Most of coastal society despised the idea of champeta. Natives preferred dancing salsa, vallenato or the traditional cumbia. Champeta was the music of thugs, a vulgar expression — the music you hid from your parents and rarely admitted to liking if you weren’t from the slums.
The music itself is loud, with a heavy bass. Sure, there are hints of reggaeton, rap and whatever it is Shakira does. At its roots it is distinctly polyrhythmic, similar to jazz or funk. Unlike similar genres, champeta relies on frantic trance guitars, syncopation, metaphysical harmonies, and harmonies that create a feast for the ears.
When champeta record producer Lucas Silva of Palenque Records first heard the sound on the beaches of Bocagrande, which he wrote in a short memoir for Noisey, he felt, “as if the Gods had assembled in a mystical moment to show me the way of the revolution that was brewing.”
It wasn’t until the 2000s, 30 years after its inception, that the omnivorous genre broke out of Cartagena — much like how jazz spilled out of New Orleans and punk out of New York’s lower Manhattan — and overtook Colombia.

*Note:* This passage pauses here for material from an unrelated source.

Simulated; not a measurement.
{"series": "Si between two crystals of Ru(0001)", "what_changes": "its amount", "about": "These values are gathered from the members' own records, and the series may have further members that aren't given here. A pair of members is compared in the methods that have both. The methods disagree on it if two put it in opposite orders, each by more than any stated margin, and it's otherwise too close to tell if one is within that margin. Signs are counted likewise. A percentage is null where the mean size is within the margin. Agreement between methods doesn't show that they're right.", "quantities": [{"quantity": "the specific resistance at 300 K, in fΩ m²", "methods_and_checks": ["Landauer transmission at zero bias between perfect leads, by plane-wave DFT, with every method on one structure. The value is 1/G − (1/G₁ + 1/G₂)/2, where G₁ and G₂ are the ballistic conductances of the two leads alone. A join with foreign atoms is in the lowest form that was found with the conductors' faces free to rearrange, and not as a process would leave it. Leads of one conductor are aligned or twinned, so their clean join has no ordinary grain boundary and little or no resistance, whereas two conductors' has its own. Its values can differ twofold between nearly tied forms, or between repeats. This method missed its lab check. On sharp joins of 27 pairs of elemental metals, the main method differed from the resistances measured in cold, mostly sputtered multilayers by a factor of 1.8 on average, with 16 too high, and several off by over threefold. A magnet counted by a quarter of the sum of its two spins' resistances. Without the 4 pairs that mix most in those samples the mean factor was 1.6. Where two pairs' measurements differ by over 75%, it ordered them rightly 83% of the time. Through a layer of h-BN it was many orders of magnitude under the one measurement, whose transferred sheet may not have been in clean contact. We found no usable measurement for a conducting liner, a residue or a compound's join."], "members": [{"member": "about 3 Si atoms per nm²", "note": "It has 3.5 per nm². From the bottom up, the repeat's layers of atoms around the Si are 9 Ru / 7 Ru + 2 Si / 9 Ru, with 2.1 and 2.1 Å between their mean heights. The plane there that the fewest bonds between the leads' atoms cross has 78% as many as in the lower crystal, counting a bond as fading from 2.72 to 3.04 Å. Other forms, in r²SCAN: 0.39 (0.04 J/m² higher).", "r²SCAN": 0.453, "PBEsol": 0.456, "LAK": 0.453}, {"member": "about 7.5 Si atoms per nm²", "note": "It has 7.0 per nm². From the bottom up, the repeat's layers of atoms around the Si are 9 Ru / 9 Ru / 8 Ru + 1 Si / 6 Ru + 3 Si / 9 Ru / 9 Ru, with 2.1, 2.1, 2.1, 2.1 and 2.1 Å between their mean heights. The plane there that the fewest bonds between the leads' atoms cross has 56% as many as in the lower crystal, counting a bond as fading from 2.72 to 3.04 Å. Other forms, in r²SCAN: 0.721 (0.04 J/m² higher) and 0.652 (0.08 J/m² higher).", "r²SCAN": 0.756, "PBEsol": 0.756, "LAK": 0.762}, {"member": "about 12 Si atoms per nm²", "note": "It has 12.3 per nm². From the bottom up, the repeat's layers of atoms around the Si are 9 Ru / 9 Ru / 6 Si + 3 Ru / 8 Ru + 1 Si / 9 Ru / 9 Ru, with 2.1, 2.0, 2.1, 2.1 and 2.1 Å between their mean heights. The plane there that the fewest bonds between the leads' atoms cross has 19% as many as in the lower crystal, counting a bond as fading from 2.72 to 3.04 Å. Other forms, in r²SCAN: 1.09 (0.11 J/m² higher) and 1.19 (0.13 J/m² higher).", "r²SCAN": 1.26, "PBEsol": 1.23, "LAK": 1.28}], "agreement": {"margin": 0.02, "all methods": {"on_each_member's_sign": {"agree": 3, "disagree": 0}, "on_each_pair's_order": {"agree": 3, "disagree": 0}}, "PBEsol against r²SCAN": {"on_each_member's_sign": {"agree": 3, "disagree": 0}, "on_each_pair's_order": {"agree": 3, "disagree": 0}, "mean_difference": -0.009, "mean_absolute_difference_as_percent_of_the_mean_size": 1.3, "mean_absolute_difference_in_changes_between_members_as_percent_of_their_mean_size": 4.1}, "LAK against r²SCAN": {"on_each_member's_sign": {"agree": 3, "disagree": 0}, "on_each_pair's_order": {"agree": 3, "disagree": 0}, "mean_difference": 0.00867, "mean_absolute_difference_as_percent_of_the_mean_size": 1.1, "mean_absolute_difference_in_changes_between_members_as_percent_of_their_mean_size": 2.5}}}, {"quantity": "the least work of separation that was found, with the foreign atoms free to take either face, in J/m²", "methods_and_checks": ["Plane-wave DFT, at 0 K, with the other methods as single points. A join with foreign atoms is in the lowest form that was found with the conductors' faces free to rearrange, and not as a process would leave it. Leads of one conductor are aligned or twinned, so their clean join has no ordinary grain boundary and little or no resistance, whereas two conductors' has its own. Its values can differ twofold between nearly tied forms, or between repeats. The work of separation is the least that was found for a cut at the join, with the foreign atoms free to take any place on either face, so a fast crack may need more. The leads' atoms only relax after each such move, though that can rebuild a face. None comes from or goes to the bulk on parting, so the faces keep any vacancies of the join. Works of adhesion missed our lab check, on 12 similar pairs, nearly all with Cu. Clean cells at 0 K differed from the measurements, most of which were made hot, by 99% of their size on average (10 too high)."], "members": [{"member": "about 3 Si atoms per nm²", "note": "It has 3.5 per nm². From the bottom up, the repeat's layers of atoms around the Si are 9 Ru / 7 Ru + 2 Si / 9 Ru, with 2.1 and 2.1 Å between their mean heights. The plane there that the fewest bonds between the leads' atoms cross has 78% as many as in the lower crystal, counting a bond as fading from 2.72 to 3.04 Å. On parting, 1 Ru of the leads moved by over 1 Å (up to 2.7), and the work includes whatever that rebuilding gains.", "r²SCAN": 4.98, "PBEsol": 5.35, "RPBE": 4.19}, {"member": "about 7.5 Si atoms per nm²", "note": "It has 7.0 per nm². From the bottom up, the repeat's layers of atoms around the Si are 9 Ru / 9 Ru / 8 Ru + 1 Si / 6 Ru + 3 Si / 9 Ru / 9 Ru, with 2.1, 2.1, 2.1, 2.1 and 2.1 Å between their mean heights. The plane there that the fewest bonds between the leads' atoms cross has 56% as many as in the lower crystal, counting a bond as fading from 2.72 to 3.04 Å.", "r²SCAN": 4.64, "PBEsol": 4.98, "RPBE": 3.9}, {"member": "about 12 Si atoms per nm²", "note": "It has 12.3 per nm². From the bottom up, the repeat's layers of atoms around the Si are 9 Ru / 9 Ru / 6 Si + 3 Ru / 8 Ru + 1 Si / 9 Ru / 9 Ru, with 2.1, 2.0, 2.1, 2.1 and 2.1 Å between their mean heights. The plane there that the fewest bonds between the leads' atoms cross has 19% as many as in the lower crystal, counting a bond as fading from 2.72 to 3.04 Å. On parting, 1 Ru of the leads moved by over 1 Å (up to 2.3), and the work includes whatever that rebuilding gains.", "r²SCAN": 4.05, "PBEsol": 4.42, "RPBE": 3.41}], "agreement": {"margin": 0.05, "all methods": {"on_each_member's_sign": {"agree": 3, "disagree": 0}, "on_each_pair's_order": {"agree": 3, "disagree": 0}}, "PBEsol against r²SCAN": {"on_each_member's_sign": {"agree": 3, "disagree": 0}, "on_each_pair's_order": {"agree": 3, "disagree": 0}, "mean_difference": 0.36, "mean_absolute_difference_as_percent_of_the_mean_size": 7.9, "mean_absolute_difference_in_changes_between_members_as_percent_of_their_mean_size": 3.2}, "RPBE against r²SCAN": {"on_each_member's_sign": {"agree": 3, "disagree": 0}, "on_each_pair's_order": {"agree": 3, "disagree": 0}, "mean_difference": -0.723, "mean_absolute_difference_as_percent_of_the_mean_size": 15.9, "mean_absolute_difference_in_changes_between_members_as_percent_of_their_mean_size": 16.1}}}]}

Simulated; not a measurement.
{"formula": "Sc2CrFeSi2C", "space_group": "Cm", "property": "plasma frequency and Fermi velocity", "method": {"name": "r²SCAN", "program": "The DFT code and BoltzTraP2 26.3.1", "known_error": "In our tests on 28 metals, its plasma frequencies missed the measured ones by 13% in the median and were mostly too high, most of all in the magnets Fe and FeSn, at 1.7 and 2.6 times the measured."}, "notes": ["BoltzTraP2 interpolated the bands from 827 irreducible k-points. The sums over the Fermi surface are at 300 K, without spin–orbit coupling. The plasma frequency is Drude's, unscreened. All electrons are taken to have one mean free path λ, which isn't calculated. Correlations that make electrons heavier are left out.", "These are the figures of the magnetic order that is given, and can change much with that order.", "The remaining notes are on the crystal's structure and ground state.", "r²SCAN puts the magnetic metals Cr, Fe and Co too low in energy beside many of their compounds, so one that has been made can seem unstable, most of all where that element is among its competing phases.", "r²SCAN can give a metal moments that are too large, or that the real one lacks, and can choose the wrong order."], "values": {"plasma_frequency_eV": 2.1, "rms_fermi_velocity_1e5_m_per_s": 2.36, "resistivity_times_mean_free_path_1e-16_ohm_m2": 28.1, "lowest_plasma_frequency_eV": 1.32, "highest_plasma_frequency_eV": 2.76, "resistivity_times_mean_free_path_along_best_axis_1e-16_ohm_m2": 17.0, "resistivity_times_mean_free_path_along_worst_axis_1e-16_ohm_m2": 81.1}, "structure": {"cell": {"a": 10.272, "b": 3.617, "c": 6.591, "beta": 125.91}, "sites": [["Sc", "2a", 0, 0, 0], ["Sc", "2a", 0.1317, 0, 0.5715], ["Cr", "2a", 0.3628, 0, 0.2025], ["Fe", "2a", 0.7715, 0, 0.375], ["Si", "2a", 0.4211, 0, 0.6128], ["Si", "2a", 0.7037, 0, 0.9571], ["C", "2a", 0.5657, 0, 0.2867]], "relaxed_in": "r²SCAN", "starting_structure": "a calculated one from the Open Quantum Materials Database"}, "ground_state": {"method": "r²SCAN", "program": "dft", "energy_above_hull_meV_per_atom": 17, "magnetic_order": "antiferromagnetic"}, "notes_on_the_results": {"notes": ["The plasma frequency is 2.76 eV along b, 1.98 at 10° from a and 1.32 at 10° from the normal to the ab plane, with a root mean square of 2.10. On their own k-mesh, these sums have 0.43 states per eV and atom at the Fermi level.", "The resistivity times λ is 17.0 × 10⁻¹⁶ Ω m² along b, 28.2 at 6° from a and 81.1 at 6° from the normal to the ab plane, with a harmonic mean of 28.1."]}, "run_times": {"this_property": ["r²SCAN single point with band energies, 6 runs (14 atoms, 480 k-points, spin-polarised): from 42 s (bands at 128 k-points) to 76 s (bands at 320 k-points) on 16 vCPUs (AMD EPYC), summing to 6.6 min.", "BoltzTraP2, band interpolation and Boltzmann transport, 3 runs (14 atoms, 10 bands): from 4 s (128 irreducible k-points) to 5 s (827 irreducible k-points) on 4 vCPUs (AMD EPYC), summing to 13 s.", "Together these used 1.8 vCPU-hours."]}}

Record companies began bootlegging albums. Labels mimicked the styling and released records by the emerging Afro-Colombian artists (like Wganda Kenya) and even created their own Spanish renditions of popular songs — Fela Kuti’s 1972 hit “Shakara” became “Shakalaode.”
Today, some 20 years after Silva discovered the rhythms along Bocagrande, champeta has revolutionized modern Colombian music. It’s in commercials, all over the radio, and a handful of the country’s most popular songs of 2016 were champeta hits. Slowly, the genre is occupying the pop-culture spaces reserved for salsa and reggaeton.
Although it is still a relatively new trend in cities such as Bogotá and Medellín, Colombians are finally embracing it — similar to how it took decades for rap music to become mainstream in the U.S. Progressive social clubs like Cartagena’s Bazurto Social Club, Bogota’s Bomba Estéreo, and Medellín’s Champetesburgo are helping the cause.
“You want to listen to champeta, you go to Bazurto,” said Juan Pablo Gaviria Muñoz, a coordinator for Colombia’s tourism board, “Go Thursday. We dance all night.” In June 2016, the government of Cartagena affirmed the genre’s musical significance by officially recognizing champeta as “the music of the region.”
“I believe that the history of music in Colombia is divided into two: before and after the champeta and picó,” wrote Silva, “And if you do not believe it, turn on the radio.”